[Document text]:
==*==
I hated school when we first moved here. I pretended to be sick every morning for the first two months. My father finally got sick of it and would lean in close and say really simply, "Do itta." (Japanese for "get up") and drag me onto the floor by my hair. The loss of my warm comforter would jolt me awake, because we kept our heat very low to cut costs.

We were teased ruthlessly. And walking home from school in Detroit was a true test of humility. I was okay with snowballs to the head, the mocking about our used clothes and the standard push-to-the-grounds. It was the promise that I'd never fit in that stung.

It's interesting that we (my brother, sister and I) clung to the parent we most favored physically, and we began to mimic their respective dispositions. I don’t think it was on purpose, just ironic. My brother and mother both have fair skin and classic Japanese features. And he clung to her ridiculously. And adopted very traditional Japanese mannerisms.
==*==
According to the text about moving and hating school, in which city did the narrator walk home from school?
==*==
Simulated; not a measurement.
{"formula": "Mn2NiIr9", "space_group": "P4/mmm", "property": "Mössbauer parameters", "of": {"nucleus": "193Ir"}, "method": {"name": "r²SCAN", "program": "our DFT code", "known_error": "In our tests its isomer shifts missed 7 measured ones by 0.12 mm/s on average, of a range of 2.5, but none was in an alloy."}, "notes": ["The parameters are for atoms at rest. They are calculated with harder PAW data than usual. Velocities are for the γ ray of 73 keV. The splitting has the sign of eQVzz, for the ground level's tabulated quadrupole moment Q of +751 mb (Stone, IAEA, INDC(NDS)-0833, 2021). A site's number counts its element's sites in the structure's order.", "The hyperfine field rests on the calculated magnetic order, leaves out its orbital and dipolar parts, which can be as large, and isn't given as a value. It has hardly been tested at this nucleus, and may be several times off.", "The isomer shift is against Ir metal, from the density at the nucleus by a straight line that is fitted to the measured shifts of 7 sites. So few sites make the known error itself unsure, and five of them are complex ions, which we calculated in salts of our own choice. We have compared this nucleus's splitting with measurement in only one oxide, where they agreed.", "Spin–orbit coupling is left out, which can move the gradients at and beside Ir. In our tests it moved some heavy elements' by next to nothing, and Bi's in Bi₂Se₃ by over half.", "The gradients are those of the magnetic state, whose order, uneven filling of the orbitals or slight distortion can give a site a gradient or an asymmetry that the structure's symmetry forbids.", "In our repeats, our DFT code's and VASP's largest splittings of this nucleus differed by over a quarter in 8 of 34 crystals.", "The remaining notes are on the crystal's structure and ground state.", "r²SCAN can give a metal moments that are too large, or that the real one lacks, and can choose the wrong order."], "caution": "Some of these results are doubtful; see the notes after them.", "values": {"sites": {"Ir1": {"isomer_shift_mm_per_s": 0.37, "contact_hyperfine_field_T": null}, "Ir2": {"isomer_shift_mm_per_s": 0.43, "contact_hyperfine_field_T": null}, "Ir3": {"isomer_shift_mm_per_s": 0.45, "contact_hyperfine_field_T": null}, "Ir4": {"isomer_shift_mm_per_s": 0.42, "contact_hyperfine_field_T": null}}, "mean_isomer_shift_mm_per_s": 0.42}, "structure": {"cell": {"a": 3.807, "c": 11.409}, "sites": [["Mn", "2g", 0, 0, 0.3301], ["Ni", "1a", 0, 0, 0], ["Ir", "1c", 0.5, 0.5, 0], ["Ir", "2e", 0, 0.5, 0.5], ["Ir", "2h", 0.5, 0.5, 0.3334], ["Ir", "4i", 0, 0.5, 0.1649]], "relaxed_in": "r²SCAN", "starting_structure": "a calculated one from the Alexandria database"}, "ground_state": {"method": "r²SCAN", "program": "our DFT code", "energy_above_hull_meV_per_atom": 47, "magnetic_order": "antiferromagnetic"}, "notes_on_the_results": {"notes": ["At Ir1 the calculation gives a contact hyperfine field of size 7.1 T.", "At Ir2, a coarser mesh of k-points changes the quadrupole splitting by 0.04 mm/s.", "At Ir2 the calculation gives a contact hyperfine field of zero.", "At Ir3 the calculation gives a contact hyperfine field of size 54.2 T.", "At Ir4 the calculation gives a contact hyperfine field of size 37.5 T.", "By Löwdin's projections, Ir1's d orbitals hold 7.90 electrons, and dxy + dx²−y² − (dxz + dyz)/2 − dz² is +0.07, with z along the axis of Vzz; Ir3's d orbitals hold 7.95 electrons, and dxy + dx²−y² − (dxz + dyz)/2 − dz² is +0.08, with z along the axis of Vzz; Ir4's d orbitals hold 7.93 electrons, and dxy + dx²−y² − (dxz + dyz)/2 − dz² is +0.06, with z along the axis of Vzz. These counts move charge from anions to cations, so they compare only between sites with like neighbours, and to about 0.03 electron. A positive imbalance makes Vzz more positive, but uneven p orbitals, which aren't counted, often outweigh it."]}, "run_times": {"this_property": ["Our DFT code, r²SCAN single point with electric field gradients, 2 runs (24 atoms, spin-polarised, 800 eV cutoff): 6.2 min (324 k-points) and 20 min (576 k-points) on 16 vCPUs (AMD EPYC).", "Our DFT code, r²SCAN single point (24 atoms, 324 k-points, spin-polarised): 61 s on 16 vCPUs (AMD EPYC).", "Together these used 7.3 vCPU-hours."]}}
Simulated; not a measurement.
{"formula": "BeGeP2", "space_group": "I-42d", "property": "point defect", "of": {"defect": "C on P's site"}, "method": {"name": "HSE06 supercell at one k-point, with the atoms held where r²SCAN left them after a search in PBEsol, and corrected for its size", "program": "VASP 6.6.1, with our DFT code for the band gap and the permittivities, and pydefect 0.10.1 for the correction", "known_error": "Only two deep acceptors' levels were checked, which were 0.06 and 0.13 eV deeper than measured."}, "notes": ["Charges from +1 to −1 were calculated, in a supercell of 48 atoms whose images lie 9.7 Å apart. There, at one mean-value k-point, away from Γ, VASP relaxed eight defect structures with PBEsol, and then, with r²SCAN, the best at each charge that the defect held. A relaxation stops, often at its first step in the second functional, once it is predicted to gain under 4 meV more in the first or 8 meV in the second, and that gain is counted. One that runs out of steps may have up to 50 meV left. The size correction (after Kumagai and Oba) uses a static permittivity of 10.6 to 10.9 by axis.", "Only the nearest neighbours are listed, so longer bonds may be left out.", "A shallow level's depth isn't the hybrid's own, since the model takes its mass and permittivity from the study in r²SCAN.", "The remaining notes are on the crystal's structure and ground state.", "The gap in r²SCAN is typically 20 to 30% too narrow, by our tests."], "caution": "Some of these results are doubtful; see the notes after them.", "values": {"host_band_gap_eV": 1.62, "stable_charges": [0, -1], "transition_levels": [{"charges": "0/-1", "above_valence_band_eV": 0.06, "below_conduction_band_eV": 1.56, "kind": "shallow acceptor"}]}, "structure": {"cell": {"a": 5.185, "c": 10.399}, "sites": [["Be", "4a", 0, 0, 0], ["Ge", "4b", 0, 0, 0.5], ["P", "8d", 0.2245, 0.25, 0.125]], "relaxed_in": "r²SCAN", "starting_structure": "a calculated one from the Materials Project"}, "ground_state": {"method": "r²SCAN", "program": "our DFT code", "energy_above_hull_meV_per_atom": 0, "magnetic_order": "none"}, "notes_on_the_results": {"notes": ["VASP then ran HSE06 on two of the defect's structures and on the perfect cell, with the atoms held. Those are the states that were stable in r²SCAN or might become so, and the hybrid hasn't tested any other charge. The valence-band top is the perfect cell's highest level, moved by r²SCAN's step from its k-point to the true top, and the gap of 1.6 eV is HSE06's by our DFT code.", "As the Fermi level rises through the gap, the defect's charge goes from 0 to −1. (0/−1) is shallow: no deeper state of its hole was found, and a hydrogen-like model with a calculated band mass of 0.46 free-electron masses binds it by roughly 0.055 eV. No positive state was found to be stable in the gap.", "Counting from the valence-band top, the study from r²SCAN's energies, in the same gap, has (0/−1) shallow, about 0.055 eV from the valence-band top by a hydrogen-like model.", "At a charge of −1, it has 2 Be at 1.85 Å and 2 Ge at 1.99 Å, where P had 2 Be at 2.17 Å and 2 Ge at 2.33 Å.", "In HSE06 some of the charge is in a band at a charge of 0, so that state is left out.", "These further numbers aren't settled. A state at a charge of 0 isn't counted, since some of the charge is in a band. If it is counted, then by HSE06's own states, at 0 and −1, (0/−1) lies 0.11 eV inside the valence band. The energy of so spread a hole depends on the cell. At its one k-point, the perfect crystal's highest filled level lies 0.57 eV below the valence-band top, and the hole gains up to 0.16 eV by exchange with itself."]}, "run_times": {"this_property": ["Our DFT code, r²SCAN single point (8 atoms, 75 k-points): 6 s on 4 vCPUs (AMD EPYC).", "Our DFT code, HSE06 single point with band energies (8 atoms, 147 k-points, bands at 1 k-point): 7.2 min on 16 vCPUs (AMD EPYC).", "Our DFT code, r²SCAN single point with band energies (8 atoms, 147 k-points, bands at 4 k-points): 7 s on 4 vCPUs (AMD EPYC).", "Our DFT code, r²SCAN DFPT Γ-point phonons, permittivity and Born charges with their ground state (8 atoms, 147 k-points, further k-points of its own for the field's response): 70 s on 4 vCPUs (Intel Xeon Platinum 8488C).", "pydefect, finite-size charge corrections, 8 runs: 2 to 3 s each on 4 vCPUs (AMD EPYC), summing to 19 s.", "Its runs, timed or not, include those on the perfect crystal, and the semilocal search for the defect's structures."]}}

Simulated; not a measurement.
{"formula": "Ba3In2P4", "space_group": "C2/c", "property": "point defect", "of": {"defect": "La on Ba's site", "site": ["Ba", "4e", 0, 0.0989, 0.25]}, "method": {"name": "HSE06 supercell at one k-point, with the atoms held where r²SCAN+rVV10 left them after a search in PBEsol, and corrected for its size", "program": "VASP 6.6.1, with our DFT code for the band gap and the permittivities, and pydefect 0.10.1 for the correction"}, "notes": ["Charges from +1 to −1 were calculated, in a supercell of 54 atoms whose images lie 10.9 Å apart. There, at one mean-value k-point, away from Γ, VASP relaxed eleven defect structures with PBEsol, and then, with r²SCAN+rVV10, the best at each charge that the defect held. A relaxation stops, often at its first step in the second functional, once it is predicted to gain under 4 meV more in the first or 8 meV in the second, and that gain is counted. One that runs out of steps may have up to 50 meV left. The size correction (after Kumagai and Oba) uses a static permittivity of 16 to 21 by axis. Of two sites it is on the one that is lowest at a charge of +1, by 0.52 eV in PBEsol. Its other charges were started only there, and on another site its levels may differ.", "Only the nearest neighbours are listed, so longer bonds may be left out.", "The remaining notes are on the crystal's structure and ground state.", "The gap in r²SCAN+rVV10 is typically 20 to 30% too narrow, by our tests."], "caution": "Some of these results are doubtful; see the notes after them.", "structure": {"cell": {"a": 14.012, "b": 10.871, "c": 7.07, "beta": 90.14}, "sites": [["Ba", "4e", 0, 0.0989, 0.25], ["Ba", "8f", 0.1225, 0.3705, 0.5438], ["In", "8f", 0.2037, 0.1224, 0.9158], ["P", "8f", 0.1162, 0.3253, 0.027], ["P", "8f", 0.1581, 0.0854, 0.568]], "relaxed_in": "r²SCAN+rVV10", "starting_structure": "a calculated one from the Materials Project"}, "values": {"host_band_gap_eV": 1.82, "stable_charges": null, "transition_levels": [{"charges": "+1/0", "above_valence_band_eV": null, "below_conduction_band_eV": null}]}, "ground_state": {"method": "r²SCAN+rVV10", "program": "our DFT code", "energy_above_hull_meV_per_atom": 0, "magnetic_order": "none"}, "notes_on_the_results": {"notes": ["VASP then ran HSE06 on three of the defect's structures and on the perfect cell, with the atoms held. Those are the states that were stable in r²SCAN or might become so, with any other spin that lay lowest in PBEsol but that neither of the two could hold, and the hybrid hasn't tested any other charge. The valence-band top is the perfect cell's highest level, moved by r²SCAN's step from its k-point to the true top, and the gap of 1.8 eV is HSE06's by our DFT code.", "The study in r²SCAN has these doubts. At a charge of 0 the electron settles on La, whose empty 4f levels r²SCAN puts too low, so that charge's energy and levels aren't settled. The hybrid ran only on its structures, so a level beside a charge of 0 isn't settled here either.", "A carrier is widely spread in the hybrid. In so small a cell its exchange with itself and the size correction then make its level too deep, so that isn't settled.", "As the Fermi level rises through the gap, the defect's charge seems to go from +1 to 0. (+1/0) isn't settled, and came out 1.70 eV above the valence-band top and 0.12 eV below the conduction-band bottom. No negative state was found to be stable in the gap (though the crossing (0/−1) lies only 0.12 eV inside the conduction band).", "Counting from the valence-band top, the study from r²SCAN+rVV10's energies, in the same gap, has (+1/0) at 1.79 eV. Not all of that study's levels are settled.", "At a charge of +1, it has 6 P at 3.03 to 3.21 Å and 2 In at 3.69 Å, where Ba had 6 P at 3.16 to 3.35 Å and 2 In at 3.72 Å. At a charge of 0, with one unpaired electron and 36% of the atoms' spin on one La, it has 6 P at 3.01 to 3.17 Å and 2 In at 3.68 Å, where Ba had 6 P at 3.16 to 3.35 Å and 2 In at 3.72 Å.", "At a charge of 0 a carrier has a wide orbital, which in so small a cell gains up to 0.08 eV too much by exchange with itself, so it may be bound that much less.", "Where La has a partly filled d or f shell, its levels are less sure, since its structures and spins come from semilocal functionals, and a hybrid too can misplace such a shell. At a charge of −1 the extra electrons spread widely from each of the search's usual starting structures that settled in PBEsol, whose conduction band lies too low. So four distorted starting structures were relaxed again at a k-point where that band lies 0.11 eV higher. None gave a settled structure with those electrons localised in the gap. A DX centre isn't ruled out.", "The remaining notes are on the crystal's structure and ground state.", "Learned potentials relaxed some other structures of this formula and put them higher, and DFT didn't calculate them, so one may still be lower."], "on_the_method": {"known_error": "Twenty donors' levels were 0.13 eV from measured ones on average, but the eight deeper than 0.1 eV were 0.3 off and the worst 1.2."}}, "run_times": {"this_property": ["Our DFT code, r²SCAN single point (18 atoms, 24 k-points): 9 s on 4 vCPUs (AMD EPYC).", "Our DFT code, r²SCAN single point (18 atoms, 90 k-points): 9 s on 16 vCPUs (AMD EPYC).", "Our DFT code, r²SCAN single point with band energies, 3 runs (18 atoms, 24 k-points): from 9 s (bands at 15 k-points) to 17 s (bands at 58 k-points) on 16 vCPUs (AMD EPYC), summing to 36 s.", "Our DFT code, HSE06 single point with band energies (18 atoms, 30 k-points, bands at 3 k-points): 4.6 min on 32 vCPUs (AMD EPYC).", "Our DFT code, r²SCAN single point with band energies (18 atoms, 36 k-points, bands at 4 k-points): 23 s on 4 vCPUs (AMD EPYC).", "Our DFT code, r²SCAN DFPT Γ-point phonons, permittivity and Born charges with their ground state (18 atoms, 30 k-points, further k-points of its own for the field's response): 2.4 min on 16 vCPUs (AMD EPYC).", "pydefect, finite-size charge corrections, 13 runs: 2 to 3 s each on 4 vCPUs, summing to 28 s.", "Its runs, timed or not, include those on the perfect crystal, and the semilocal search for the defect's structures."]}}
==*==
[Answer for the task]: Detroit